◆ **Instructions to follow**
Would you write out, word for word, each line of the records below from the top through the one holding "Simulation summary"?

_ _ _ _ _

Computed values

| compound | space group | system | method | D(E) averaged from about 0.4 eV below to about 0.4 eV above E_F [states/eV per atom] |
|---|---|---|---|---|
| Ge2Si3C2 | R3m | at 4.5 GPa | LDA | 0.154 |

Simulation summary

DFT (PBEsol) gives LaPbO2Br [I4mm] (+2% biaxial strain in the (001) plane) a static relative permittivity of 22.1.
DFT results

[hybrid DFT (HSE06)] Co2PtNi3 [R-3m], (0001) surface, 12.4 Å film (remark: doubtful: the cells may be in different spin or electronic states, so their differences needn't come from the stated change): spin polarization near the Fermi level = -21.48 %, maximum spin magnetic moment on a single atom = 2.216 Bohr magnetons
[hybrid DFT (HSE06)] trigonal Pd2In3 [P-3m1, #164], Fe-for-Pd substitution, 1 in 12: spin polarization near the Fermi level = 4.42 %, total spin moment per cell = 2.686 Bohr magnetons, maximum spin magnetic moment on a single atom = 2.995 Bohr magnetons
[DFT-PBEsol] tetragonal Mn4Co3Ni [P4/mmm, #123], (110) face, 8.0 Å film (remark: doubtful): spin polarization near the Fermi level = 32.72 %
[DFT (r2SCAN)] FePd6Au5 [Cmmm], (010) surface, 6.0 Å film: spin polarization near the Fermi level = -33.51 %, maximum spin magnetic moment on a single atom = 3.670 Bohr magnetons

- Cu₃AuO₂ (R3̄m, no. 166): MACE-MPA-0 (machine-learned potential) volume 14.3 Å³/atom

Zr5Cr [Cmmm] / PBEsol (remark: doubtful: it relaxed to a cell whose proportions differ from the given one's by over 8%; without LO-TO splitting) / ω_max(Γ): 211 cm⁻¹
Hg4SSeTe2 [P3m1] / PBEsol (remark: without LO-TO splitting) / ω_max(Γ): 242 cm⁻¹
β-SeO2, biaxially strained by +0.8% in the (001) plane / r2SCAN+D3(BJ) (remark: without LO-TO splitting) / ω_max(Γ): 934 cm⁻¹
Cr7Ge [Pm-3] / r2SCAN (remark: without LO-TO splitting) / ω_max(Γ): 327 cm⁻¹
NaSe [P63/mmc] / PBEsol (remark: without LO-TO splitting) / ω_max(Γ): 243 cm⁻¹
SnCdTe2 [P3m1] / rVV10 (remark: without LO-TO splitting) / ω_max(Γ): 159 cm⁻¹
SrSnHgO2Br2 [Cm], cell parameters taken from SrSnHgO2Cl2 / PBEsol (remark: without LO-TO splitting) / ω_max(Γ): 549 cm⁻¹
Ga2BAlN3As [Pm] / PBEsol (remark: without LO-TO splitting) / ω_max(Γ): 876 cm⁻¹
Zr2W [C2/m], cell parameters taken from Ti2W / SevenNet-l3i5 (machine-learned potential) (remark: without LO-TO splitting) / ω_max(Γ): 277 cm⁻¹
SrO [P42/mnm] / PBEsol (remark: without LO-TO splitting) / ω_max(Γ): 436 cm⁻¹ [measured: SrO (Fm-3m): highest zone-centre phonon 224.2 cm⁻¹ (TO mode)]
In2Al2P3Sb [R3m], biaxially strained by +1% in the (11-20) plane / PET-OMat-S (machine-learned potential) (remark: without LO-TO splitting) / ω_max(Γ): 411 cm⁻¹
Ga3Al3P4Sb2 [Pmm2] / PBEsol (remark: without LO-TO splitting) / ω_max(Γ): 434 cm⁻¹
Sr2NiAl [R3m] / PET-OMat-S (machine-learned potential) (remark: without LO-TO splitting) / ω_max(Γ): 272 cm⁻¹
PbCdSSe [P63mc] / PET-OMat-S (machine-learned potential) (remark: without LO-TO splitting) / ω_max(Γ): 259 cm⁻¹
NbRhCo4 [F-43m] / PBEsol (remark: without LO-TO splitting) / ω_max(Γ): 383 cm⁻¹
BaPdSiGe2 [I4mm], (100) plane strained biaxially by +3%, remaining dimensions unchanged / r2SCAN (remark: without LO-TO splitting) / ω_max(Γ): 236 cm⁻¹
SiTe2 [Ibam], biaxially strained by -0.75% in the (001) plane / vdW-DF3-opt1 (remark: without LO-TO splitting) / ω_max(Γ): 391 cm⁻¹
ClF5 [Cmc21] / rVV10 (remark: without LO-TO splitting) / ω_max(Γ): 678 cm⁻¹
LaCo2B2 [I4/mmm], -1% biaxial strain in the (001) plane / MACE-MPA-0 (machine-learned potential) (remark: without LO-TO splitting) / ω_max(Γ): 563 cm⁻¹
Ga2GeTe [I-42d], at p = 4 GPa / HSE06 (remark: without LO-TO splitting) / ω_max(Γ): 316 cm⁻¹
CdPtSn2O6 [Cmmm], at p = 1.5 GPa / PBEsol (remark: without LO-TO splitting) / ω_max(Γ): 713 cm⁻¹
Ti2S2SeTe [P3m1] / rVV10 (remark: without LO-TO splitting) / ω_max(Γ): 347 cm⁻¹
InGaSTe2 [Cc] / PBEsol (remark: without LO-TO splitting) / ω_max(Γ): 358 cm⁻¹
Fe2Ni2Tl [R-3m] / r2SCAN (remark: without LO-TO splitting) / ω_max(Γ): 229 cm⁻¹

_ _ _ _ _

◆ **Finished exercise**
Computed values

| compound | space group | system | method | D(E) averaged from about 0.4 eV below to about 0.4 eV above E_F [states/eV per atom] |
|---|---|---|---|---|
| Ge2Si3C2 | R3m | at 4.5 GPa | LDA | 0.154 |

Simulation summary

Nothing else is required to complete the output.